Internet reliability went down lately

Sheep221

Golden Member
Oct 28, 2012
1,843
27
81
For some time already, probably since the end of 2012 I'm experiencing huge decrease in reliability of how internet works, extremely long delays, connection dropouts, have to refresh websites countless times till they load up, till they load complete, and so on. Sometimes I need to refresh google 3 times to make it load.
YouTube and so on, are same, very low responsiveness, videos and sites take long time to display. The problem is, it's nothing within my computer or connection speed. I have 50Mbps broadband and I've met with this problem on numerous computers in the area where I live including other states on the continent. I have a phone, laptop and 3 desktop computers which all do the same. I met with the same problems on computers at work, friends etc. I've been traveling a lot lately and I experienced same problems as far as in the UK.

The next thing are the web browsers, which any of the mayor ones have some flaws I don't understand and their overall quality went down like never before.

1. IE10-worst IE version to date ever made, the IE9 or older were nowhere near this crashfest. It however performs well when viewing flash videos.
2. Firefox - been on it since its debut till about start of 2012, they screwed it up so bad that I can't use it anymore, sluggish more than ever and freezes instantly when youtube, or basically the flash plugin is launched and if not, than the videos are lagging so bad that their frame rate is probably 2-3.
3. Chrome - if I don't count the fact that interface is missing some 90% of basic features of web browser which also cannot be there added by any other means. This browser actually takes the time, after typing any website address, to sync with various servers for google ads, stats and services, which can take up to 15 seconds before the website even starts to load.
4. Opera, this is the best performer so far, but it has huge trouble with flash as well and loads videos very slowly and alot of sites contain code that opera does not read very well.
If I want my web experience to not completely suck. I must run at least 2 separate browsers so if the thing doesn't work in one, it maybe will in the another.
And again, it happens same way regardless of hardware, location etc

I don't understand this at all, but it seems that only web/http is affected while downloading large files and video conferences work well, skype does crash sometimes however.
Is anyone else experiencing same problems? I don't know why is that, but it's getting annoying that my 9600 bps modem and IE5 back in the day performed much more reliable than todays fiber optical networks and web browsers that are featured in TV ads. Is something wrong with the DNSes? Or is it IPv6 or what is making the web so unstable lately.

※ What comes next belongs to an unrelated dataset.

# A search under pressure: BaTi12Zn4

DFT here is VASP in r²SCAN+rVV10.

P1 at 15 GPa, as DFT relaxed it:
C2/m; a 58.169, b 2.901, c 6.319, α 90.0, β 95.6, γ 90.0
Ba 4i 0.498 0.500 0.756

Please share anything to the subject, thanks
 

noobsrevenge

Senior member
Oct 14, 2012
228
0
76
Sounds like a personal problem. Don't try blaming IPv6, thats just silly.

Could be your DNS, but when you say you tried different computers in different areas, those would have different DNS right?
 

VirtualLarry

No Lifer
Aug 25, 2001
56,587
10,225
126
Could be your ISP implements a transparent HTTP proxy, in order to filter/censor content. That seems consistent with your description, how there is a delay to HTTP, but doesn't seem to affect other services.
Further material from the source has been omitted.